What is needed
From the data below, return the exact lines starting at the line containing "positive) -2.795 GPa" and ending at the line containing "crystal -0.68 eV", both included, and nothing else.

Data to process
Simulation summary

lautite (CuAsS), (100) facet, 16.9 Å film by r2SCAN+SOC -> CBM depth below vacuum 4.2 eV
beta-MoGe<sub>2</sub> in #139, (001) facet, 16.4 Å film by DFT (PBEsol) -> γ<sub>surf</sub> 1.7 J/m2
TaNbC<sub>2</sub> in #123 by DFT-LDA (remark: doubtful: it includes the strain energy of another functional's geometry) -> formation energy per atom -0.7 eV/atom
LiGaS<sub>2</sub> in #160, Ga<sub>i</sub><sup>0</sup>, 28-atom cell, from the pure elements by PBE+D3(BJ) (remark: doubtful: it includes the strain energy of another functional's geometry) -> formation enthalpy 1.1 eV
SnSiO<sub>4</sub> in #65, (010) facet, 16.1 Å film by DFT (PBEsol) -> average distance from each atom to its closest neighbor 1.843 Å, distance between the top and bottom atomic planes of the slab 15.27 Å, shortest nearest-neighbor distance 1.740 Å
IrO<sub>2</sub> in #136 by DFT (PBE) -> DOS within ~0.2 eV of E<sub>F</sub> 0.482 states/eV per atom
Sn6SiGeO16 in Immm by DFT (PBEsol) -> average nearest-neighbor distance around Si (CN = 6) 1.837 Å
BaSrGe<sub>2</sub>O<sub>6</sub> in #123 by DFT (PBE) (remark: doubtful) -> DOS within ~0.4 eV of E<sub>F</sub> 0.036 states/eV per atom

DFT results

AuGeP₂ (110) [No. 122], 9.8 Å thick layer
functional: HSE06
calculated band gap: 0.00 eV

Li₂HgSiSe₄ (100) [No. 121], 8.6 Å thick layer
functional: LDA
calculated band gap: 0.35 eV

CsNa2H3 [Immm], neutral H vacancy (4-fold site), 30-atom cell
functional: r²SCAN
mean outward shift of the defect site's first shell of neighbours: 0.075 Å
largest shift of a host atom: 0.095 Å

Hf₂TiSe₂Te₄, Br_Te (next to 3 Hf) in a sheet, 1 of 12 replaced
functional: GGA-PBEsol
substitution energy: -1.07 eV

Ag₃Al [No. 15], V_Ag× (next to 8 Ag and 4 Al), 32-atom simulation cell, Ag-rich chemical potentials
functional: r²SCAN
formation energy: 0.79 eV

NaN3 [R-3m], (10-10) surface, 8.4 Å film
functional: HSE12s
calculated band gap: 2.92 eV

CrPd14Ag [P4/mmm]
functional: SCAN+rVV10
density of states within about 0.4 eV of the Fermi level: 1.210 states/eV per atom
spin polarisation near the Fermi level: 30.68 %
largest spin moment on one atom: 3.316 μB

AgCu2 [I4/mmm]
functional: r²SCAN
volume: 13.5 Å³ per atom

W₂Se₃Te [No. 6]
functional: LDA
remark: doubtful: it includes the strain energy of another functional's geometry
formation energy: -0.34 eV per atom

Sc₇Si₂Te₂ [No. 44], In_Si, 1 of 6 replaced
functional: r²SCAN
lattice constant a: 4.040 Å
lattice constant b: 13.85 Å
lattice constant c: 8.851 Å
mean distance from the doped site to its 9 nearest neighbours: 2.999 Å
change in volume per atom: 1.648 %

AuAlSe2 [C2/m]
functional: HSE06
lattice constant a: 6.515 Å
lattice constant b: 3.762 Å
lattice constant c: 7.814 Å
density: 6.896 g/cm³
mean distance to the nearest neighbour: 2.450 Å
mean distance from Se to its 4 nearest neighbours: 2.516 Å

MnTe₂S₆ [No. 12]
functional: rVV10
net magnetic moment: 0.33 μB per atom

BiSe₂Cl₄ [No. 2]
functional: HSE06+D3
density: 3.867 g/cm³
mean distance to the nearest neighbour: 2.555 Å
lattice constant a: 7.298 Å
lattice constant b: 7.229 Å
lattice constant c: 8.708 Å
mean distance from Se to its 2 nearest neighbours: 2.288 Å

BaSrIrGa [R3m]
functional: LDA
density of states within about 0.2 eV of the Fermi level: 0.849 states/eV per atom
mean Fermi velocity: 2.565 10⁵ m/s

BSe [No. 160], 2D sheet, 1 layer thick
functional: r2SCAN+D3(BJ)
formation energy: -0.16 eV per atom

Y₆MnSn₂, slab model of the (101̄0) surface, thickness: approx. 14 Å, indexing: ordered cell
functional: PBEsol+DMFT
largest lasting moment of a d shell in the paramagnet: 1.142 μB
largest instantaneous moment of a d shell: 2.514 μB
mass enhancement of the quasiparticles: 1.206

Cd₄ZnS₃Se₂ (010) [No. 8], 6.2 Å thick layer
functional: vdW-DF-cx
remark: doubtful: it includes the strain energy of another functional's geometry
surface energy: 0.55 J/m²

Zr₂Rh₂Au [No. 127], Nb_Zr, 1 of 12 replaced
functional: r²SCAN
density of states within about 0.4 eV of the Fermi level: 0.642 states/eV per atom

Hf₃Ge₂ [No. 127], Mg_Ge, 1 of 12 replaced
functional: vdW-DF-cx
density of states within about 0.4 eV of the Fermi level: 0.706 states/eV per atom

LaPdAuSn₂ [No. 11]
functional: GGA-PBEsol
remark: without LO-TO splitting
highest zone-center phonon frequency: 211 cm⁻¹

CaAl2O4 [P21/m], H substituting for O (site 3 of 4), 6.25% H
functional: DD-RSH-CAM
remark: doubtful
calculated gap between filled and empty levels: 2.537 eV

RbFeS₂O₈ [No. 147], Fe_S×, 36-atom supercell, referenced to the pure elements
functional: HSE06
remark: not the ground state; doubtful: it includes the strain energy of another functional's geometry
formation energy: 4.73 eV

Hf₂Ta₅C₇ [No. 166], W_Ta (site 1 of 3), 20% W doping
functional: SCAN+rVV10
density of states within about 0.4 eV of the Fermi level: 0.274 states/eV per atom

Pt₅Pd [No. 123], Bᵢ×, 24-atom simulation cell, Pt-rich chemical potentials
functional: HSE06
remark: doubtful: it includes the strain energy of another functional's geometry
formation energy: -1.04 eV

V_{S}^0 in rhombohedral CdIn4P4S [#160] (S-rich growth conditions) was studied in r²SCAN+rVV10, where its formation energy equals 2.95 eV.
A neutral Al vacancy in Y3Ag4Al4 [Immm] (Al-rich) was studied in DFT (r2SCAN), where its formation energy equals 1.23 eV.
V_{Ag}^0 in monoclinic KAg2Te2 [#11] (Ag-rich growth conditions) was studied in r²SCAN+rVV10, where its formation energy equals 0.01 eV.
Within r²SCAN+rVV10, V_{O}^0 in monoclinic PbBi2NiO6 [#14] (O-rich growth conditions) is found to have a formation energy of 1.59 eV.
A neutral Sc vacancy in MnSc2O4 [Fd-3m] (Sc-rich) was studied in DFT (r2SCAN), where its formation energy equals 10.12 eV.
V_{N}^0 in orthorhombic Hf4NiN2 [#63] (N-rich growth conditions) was studied in DFT (r2SCAN), where its formation energy equals 4.28 eV.
A neutral Te vacancy in Ag2HgGeTe2S2 [C2] (Te-rich) was studied in r²SCAN+rVV10, where its formation energy equals 1.51 eV.
V_{S}^0 in rhombohedral CdInAsS [#160] (S-rich growth conditions) was studied in r²SCAN+rVV10, where its formation energy equals 3.11 eV.
V_{Ti}^0 in tetragonal Ti5SiSb2 [#140] (Ti-rich growth conditions) was studied in DFT (PBEsol), where its formation energy equals 1.15 eV.
Within DFT (r2SCAN), a neutral Zn vacancy in La2Pd5Zn5 [Pmmm] (Zn-rich) is found to have a formation energy of 1.19 eV.
Within DFT (r2SCAN), V_{Ge}^0 in hexagonal Ho3GeSi4 [#190] (Ge-rich growth conditions) is found to have a formation energy of 1.37 eV.
V_{Sr}^0 in orthorhombic Sr2NiRh [#38] (Sr-rich growth conditions) was studied in DFT (r2SCAN), where its formation energy equals 2.32 eV.
V_{Ni}^0 in orthorhombic NdNiGe [#62] (Ni-rich growth conditions) was studied in DFT (r2SCAN), where its formation energy equals 0.85 eV.
V_{Mn}^0 in monoclinic Y2MnFeO6 [#14] (Mn-rich growth conditions) was studied in r²SCAN+U, where its formation energy equals 4.34 eV.
Within DFT (r2SCAN), V_{Cu}^0 in orthorhombic ordered CuTe0.75Se0.25 [#25] (Cu-rich growth conditions) is found to have a formation energy of 0.29 eV.
Within r²SCAN+U, V_{O}^0 in monoclinic Sr2Ca2MnFe3O12 [#6] (O-rich growth conditions) is found to have a formation energy of 0.45 eV.
A neutral Al vacancy in LaPt2Al3 [P6/mmm] (Al-rich) was studied in DFT (r2SCAN), where its formation energy equals 2.10 eV.
Within DFT (r2SCAN), a neutral O vacancy in NiGaAlO4 [Imma] (O-rich) is found to have a formation energy of 4.80 eV.
Within DFT (r2SCAN), V_{O}^0 in monoclinic Li4Fe3Cr3Sb2O16 [#8] (O-rich growth conditions) is found to have a formation energy of 3.67 eV.
Within DFT (r2SCAN), V_{In}^0 in B1 indium(II) selenide (In-rich growth conditions) is found to have a formation energy of -0.40 eV.
V_{Ag}^0 in tetragonal LiAgIn2S4 [#82] (Ag-rich growth conditions) was studied in r²SCAN+rVV10, where its formation energy equals 1.56 eV.
V_{O}^0 in triclinic Ba7U7O24 [#1] (O-rich growth conditions) was studied in r²SCAN+U, where its formation energy equals 4.66 eV.
A neutral Cu vacancy in Cu2CdSiSe4 [I-42m] (Cu-rich) was studied in DFT (r2SCAN), where its formation energy equals 0.17 eV.
A neutral Ag vacancy in Ag3PO4 [P-43n] (Ag-rich) was studied in DFT (r2SCAN), where its formation energy equals 0.60 eV.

Simulation summary

Crystal  Space group  Case  measured  Method  Remark  Result
SnSi7  Pm  -1% biaxial strain in the (001) plane  -  DFT-PBE  -  elastic strain energy 2.013 meV per atom; average in-plane stress (tensile positive) -1.486 GPa
InGaS2  -  sheet, on the lattice of InGaSe2  -  DFT-PBEsol  doubtful  directional harmonic mean hole mass ⟨1/m_h*⟩⁻¹ 2.577 m₀
Pb3GeO4  Cm  -  -  rev-vdW-DF2  -  ρ_calc 8.748 g/cc; average nearest-neighbour interatomic distance 2.125 Å; unit cell dimension a 5.062 Å; lattice parameter b 4.921 Å; c-axis length 11.56 Å; cell angle beta (conventional cell) 91.23 °
Cd3In2GeO8  Cm  -1% uniaxial strain along [100]  -  DFT (LDA)  -  directional harmonic mean hole mass ⟨1/m_h*⟩⁻¹ 3.763 m₀; elastic strain energy 0.648 meV per atom; σ (uniaxial, tension positive) -1.471 GPa
demicheleite-(Br) (BiSBr)  -  -2% biaxial strain in the (010) plane  -  PBE+D3(BJ)  -  electron effective mass m* 0.38 m₀
WMoS3Se  P3m1  +3% biaxial strain in the (0001) plane  -  PBE+D3(BJ)  -  minimum optical phonon frequency ω_min at the Γ point (imaginary modes negative) 27.61 cm-1
FeSb2  I4/mcm  -1% uniaxial strain along [001]  unstrained FeSb2 (Pnnm): volume = 20.32 Å³/atom (diffraction)  MACE-MPA-0 (machine-learned potential)  -  average volume per atom 19.8 Å^3/atom
Ge2Si5C5  Cm  at 16 GPa  -  DFT (LDA)  -  average volume per atom 11.3 Å^3/atom
rhombohedral Sb  -  -1.2% biaxial strain in the (0001) plane  -  DFT (r2SCAN)  doubtful: the k-mesh, or the interpolation on it, may be too coarse  DOS within ~0.2 eV of E_F 0.083 states/eV per atom
Cd5S2SeTe2  R3m  -  -  Stillinger-Weber (force field)  -  bulk modulus K 49 GPa
Hf3Zr2Si4N  R3m  -  -  SevenNet-l3i5 (machine-learned potential)  doubtful: it relaxed to a cell whose proportions differ from the given one's by over 8%  average volume per atom 17.5 Å^3/atom
PbSi2Ge3  P3m1  -  -  DFT-PBE  -  unit cell dimension a 4.127 Å; c-axis length 10.34 Å; ρ_calc 5.241 g/cc; average nearest-neighbour interatomic distance 2.481 Å; distance from silicon to the closest atom in its first coordination shell 2.415 Å; maximum distance from Si to its first-shell neighbors 2.501 Å
L12 TaIr3  Pm-3m  +0.75% biaxial strain in the (001) plane  -  DFT-PBEsol  without LO-TO splitting  highest optical phonon frequency at Γ 176 cm-1
ZnPb3O4  P4mm  -0.5% uniaxial strain along [100]  -  PBE+D3(BJ)  -  c-axis length 9.105 Å; ρ_calc 8.487 g/cc; average nearest-neighbour interatomic distance 2.224 Å; distance from oxygen to the closest atom in its first coordination shell 2.033 Å; maximum distance from O to its first-shell neighbors 2.357 Å; average transverse strain 0.253 %
MoB2  P6_3/mmc  -  MoB2 (R-3m): bulk modulus = 299 GPa (powder, synchrotron XRD in a diamond anvil cell)  DFT-PBEsol  -  bulk modulus K 315 GPa
NaGe5  P-42_1m  -2% uniaxial strain along [110]  -  DFT (LDA)  -  DOS within ~0.4 eV of E_F 0.193 states/eV per atom; σ (uniaxial, tension positive) -2.795 GPa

First-principles data

Compound, Symmetry, Case, Method, Remark, Result
molybdenite (molybdenum disulfide), P63/mmc, "S-site P (P_S), 2H polytype, at the measured lattice, charge -1, atom: Mo with 5 S at 2.39 to 2.41 Å and 1 P at 2.44 Å, 2.4 Å from the defect", PBEsol ΔSCF on r2SCAN geometries, "such values missed their lab check, which had only other elements", Mo 3d BE shift vs. pristine crystal -0.68 eV
amorphous Al2O3 between Mo(110) electrodes with 6.2 more O per nm², -, Mo atom (bonded to 11 Mo at 2.52 to 3.18 Å; bonded to the added Mo; in the electrode's outer plane) at Mo on Al's site (1.9 Å into the amorphous Al2O3 from the electrode's outer plane) in a stack, PBEsol ΔSCF on r2SCAN geometries, "atoms' shifts narrowly missed their lab check; one small model of the interface; the stack has a lower, rebuilt form; includes a wider rearrangement of the stack", Mo 3d BE shift vs. the same atom without the defect -0.30 eV; contribution of initial-state effects to the molybdenum 3d XPS shift compared with the same atom without the defect -0.41 eV; core-hole screening contribution to the Mo 3d shift with respect to the same atom in the absence of the defect 0.11 eV
4H-silicon carbide, -, "Si-site Mo (Mo_Si), 4H polytype, charge +2, on the Si site with 4 C at 1.89 to 1.90 Å, atom: Mo with 4 C at 1.94 to 1.96 Å, part of the defect", PBEsol ΔSCF on r2SCAN geometries, "such values missed their lab check, which had only other elements; less sure, as charge may have moved towards the hole", ΔE_B(Mo 3d) relative to Mo_i (q = 0) 3.86 eV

YMn₂Ge₂ in #139 was studied in r2SCAN, where its mean energy of a set of vacancies equals 1.27 eV.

Computed values

crystal	space group	system	experiment	method	result
AgZn3InS5	P1, No. 1	-	AgZn3InS5 (phase not stated): refractive index = 2.46 (at 532 nm, in the basal plane, 298 K)	r²SCAN	lowest optical phonon at the zone centre (negative if imaginary) 44.89 cm⁻¹; mean electronic relative permittivity 5.780; long-wavelength refractive index (mean over directions) 2.404
SrLi2GeS2Se2	C2	-	-	PET-OMat-S (machine-learned potential)	lowest optical phonon at the zone centre (negative if imaginary) 80.11 cm⁻¹
ordered Rb0.5K1.5NaP	P3m1, No. 156	-	-	LC-ωPBE	lowest optical phonon at the zone centre (negative if imaginary) 62.71 cm⁻¹
RbLi2SbBr6	R-3, No. 148	-	-	r²SCAN	lowest optical phonon at the zone centre (negative if imaginary) 40.00 cm⁻¹
CdO	Fm-3m	+1.6% biaxial strain in the (001) plane	-	PET-OMAD-S (machine-learned potential)	lowest optical phonon at the zone centre (negative if imaginary) 218.3 cm⁻¹
NaLiSe2	P-6m2	-	-	HISS	lowest optical phonon at the zone centre (negative if imaginary) -49.07 cm⁻¹
LaYSbC2	I4mm, No. 107	-	-	MACE-MPA-0 (machine-learned potential)	lowest optical phonon at the zone centre (negative if imaginary) -349.8 cm⁻¹
HgAl4Sb4S	R3m, No. 160	-	-	PET-OMat-S (machine-learned potential)	lowest optical phonon at the zone centre (negative if imaginary) 22.03 cm⁻¹
Ga2CO	R-3m, No. 166	in the unit cell of Al2CO	-	PBEsol	lowest optical phonon at the zone centre (negative if imaginary) 71.24 cm⁻¹
MgPdGa	I4mm, No. 107	-	-	MACE-MPA-0 (machine-learned potential)	lowest optical phonon at the zone centre (negative if imaginary) 130.4 cm⁻¹
K4SeSO6	P3m1	-3% biaxial strain in the (0001) plane	-	r²SCAN	lowest optical phonon at the zone centre (negative if imaginary) -56.66 cm⁻¹; mean electronic relative permittivity 2.491; long-wavelength refractive index (mean over directions) 1.578; birefringence (extraordinary less ordinary index) -0.040
wurtzite CdTe	P63mc, No. 186	+1% uniaxial deformation along [0001]	-	PBEsol	lowest optical phonon at the zone centre (negative if imaginary) 27.99 cm⁻¹
MgTa2O6	Imm2, No. 44	-	MgTa2O6 (P42/mnm): refractive index = 2.18 (along c, direct focusing in a polarizing microscope)	PBEsol	lowest optical phonon at the zone centre (negative if imaginary) 91.81 cm⁻¹; mean electronic relative permittivity 5.270; long-wavelength refractive index (mean over directions) 2.296
MoGeO2	R-3m, No. 166	-3% uniaxial deformation along [11-20]	-	HSE06	lowest optical phonon at the zone centre (negative if imaginary) 80.97 cm⁻¹
NaLiZrSe3	C2/m, No. 12	(001)-plane biaxial strain: -1.6%	-	PET-MAD-S 1.6 (machine-learned potential)	lowest optical phonon at the zone centre (negative if imaginary) 60.11 cm⁻¹
TiIn	P4/mmm, No. 123	in the unit cell of MnIn	-	MACE-MPA-0 (machine-learned potential)	lowest optical phonon at the zone centre (negative if imaginary) 187.4 cm⁻¹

Response to this exercise
NaGe5  P-42_1m  -2% uniaxial strain along [110]  -  DFT (LDA)  -  DOS within ~0.4 eV of E_F 0.193 states/eV per atom; σ (uniaxial, tension positive) -2.795 GPa

First-principles data

Compound, Symmetry, Case, Method, Remark, Result
molybdenite (molybdenum disulfide), P63/mmc, "S-site P (P_S), 2H polytype, at the measured lattice, charge -1, atom: Mo with 5 S at 2.39 to 2.41 Å and 1 P at 2.44 Å, 2.4 Å from the defect", PBEsol ΔSCF on r2SCAN geometries, "such values missed their lab check, which had only other elements", Mo 3d BE shift vs. pristine crystal -0.68 eV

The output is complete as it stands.